Many times I found myself checking the news feed on my FB page or Twitter, instead of writing an article or researching to get closer for my goal. Or I let 3 hours go by just because I was answering emails. So I forbid myself to use my social networks and I check my emails for only 1 hour a day (yes, there are days where I check it more often, but usually that hour is more than enough and all the clients are still happy :)). I try to put my phone away from me, so I don’t get distracted by txts, whatsapps or anything else. And you know what, when I clear all the cluster away, I get productive. When my mind is free from the outside distractions, things just get done.
Don’t deny it, don’t even try to. We all find them. I’m not in the mood today. I’ll do it later, because now I have to do this or that. I can’t do it, because I am scared. Everyone can do whatever they’d like to. The problem is in our head and brains. Mel Robbins stated in her book Stop sayin’ you’re fine*, that when something occurs in our mind, we have exactly 5 seconds to turn that thought into action, or our brain will find an excuse for not doing it. We are wired to not do things, to not change things and we’ll always find an excuse for not doing it.
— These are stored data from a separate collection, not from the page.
{"compound": "Pd5Se8", "space_group": "F-43m, No. 216", "method": "DFT (r2SCAN)", "bulk modulus B0 [GPa]": 62}
{"compound": "Tm3N2S", "space_group": "P-3m1", "method": "DFT (r2SCAN)", "bulk modulus B0 [GPa]": 152}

Task: estimate the r2SCAN result for a Ga atom (bonded to 4 O; 3.88 Å from the defect) at an O vacancy holding one H (charge +1; as H on metal; the missing O was bonded to 2 Ga and 1 Zn; nearest metals Ga at 1.8 Å, Zn at 2.0 Å, Ga at 2.8 Å, Zn at 3.2 Å and In at 3.3 Å) in amorphous-phase InGaZnO4 (remark: not checked against measurements; a learned potential made the glass; without the cell's charged background, about 0.2 eV higher per unit of positive charge; with the core hole its sign may differ).
Answer: initial-state Ga 1s binding-energy shift (relative to its element's mean in the defect-free film) 0.46 eV and initial-state Ga 1s binding-energy shift (relative to the same atom without the defect) 0.08 eV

Computed values

tetragonal BaTiO3 (P4mm), -0.5% biaxial strain in the (100) plane by GW (G0W0@PBE) => calculated smallest direct gap 3.786 eV; vs measured: unstrained BaTiO3 (tetragonal, P4mm): smallest direct gap = 3.13 eV (single crystal, 298 K, from k^2 extrapolation, optical absorption edge)
Sb2Se2Te (No. 166), ε_[1-100] = -1.5%, uniaxial by HSE06@PBE => calculated smallest direct gap 0.425 eV
MgSc2GeO6 (No. 14), at p = 10 GPa by optB88-vdW => calculated smallest direct gap 4.640 eV
GaTe, sheet by HSE06@PBE => calculated smallest direct gap 2.735 eV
[PBEsol on HSE06 geometries] 4H-SiC, pair made of an As dopant on a Si site and a native C interstitial, 4H polytype, charge 0, spin 1/2, on the hexagonal site of Si, about Cs symmetry, nucleus: C with 3 Si at 1.87 to 1.90 Å and 1 As at 1.90 Å, 3.0 Å from the atom with the most spin, mean of 2 alike: isotropic ¹³C hyperfine coupling a = 26.7 MHz, axial ¹³C hyperfine coupling b (A∥ = a + 2b) = 2.77 MHz, net spin on the atom (in its Voronoi cell) = 0.028 electrons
We ran DFT-r2SCAN on Mg₃NiO₄ in Pm3̄m and found that its density is 4.42 g/cm^3, its energy above the convex hull of competing phases is -10 meV per atom and its cohesive energy per atom is 5.18 eV/atom.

compound  symmetry  functional  result
Mg3P2  Ia-3  r2SCAN with spin–orbit coupling  valence-band ΔSO 0.051 eV; magnitude of the valence-band spin splitting 0.00 meV; linear spin-splitting coefficient for holes 0.00 eV Å; conduction-electron spin splitting 0.00 meV; conduction-band spin-splitting coefficient α 0.00 eV Å
CuCa2O2Br  R-3m  r2SCAN with spin–orbit coupling  valence-band ΔSO 0.18 eV; magnitude of the valence-band spin splitting 0.00 meV; linear spin-splitting coefficient for holes 0.00 eV Å; conduction-electron spin splitting 0.00 meV; conduction-band spin-splitting coefficient α 0.00 eV Å
SnSrK2Se4  I-42m  r2SCAN with spin–orbit coupling  valence-band ΔSO 0.19 eV; magnitude of the valence-band spin splitting 5 meV; linear spin-splitting coefficient for holes 0.15 eV Å; conduction-electron spin splitting 0.00 meV
Na6BrCl5  C2/m  r2SCAN with spin–orbit coupling  valence-band ΔSO 0.29 eV; magnitude of the valence-band spin splitting 0.00 meV; linear spin-splitting coefficient for holes 0.00 eV Å; conduction-electron spin splitting 0.00 meV; conduction-band spin-splitting coefficient α 0.00 eV Å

Every single on of us. It’s not that we’re lazy, we just feel more comfortable when we don’t have to do things. And we are also masters of excuses. Just ask yourself why you haven’t exercised today or ate healthy, or didn’t call your mom, even though you promised her you would? Excuses, they’re everywhere.
I make them to. Will never deny that. But I really try and do the things I have to do. Sometimes I would rather run 10 miles (not that I do ;)) than write an email to a customer I have to turn down or ask someone for help, but hey… Every time i turn an excuse into action, things get done and I feel better and accomplished.
I’m still getting to know myself. What keeps my going, what stops me from succeeding. Every day is a new opportunity to learn and improve myself. I try to make the most of it. By not letting myself get distracted, following my plan and the tasks I’ve written down, turning excuses into actions, ideas aren’t just ideas, they become reality.
See you next time.
*I really highly recommend you to read this book. By following the “rules” you’ll turn your life upside down, it’ll be better than ever.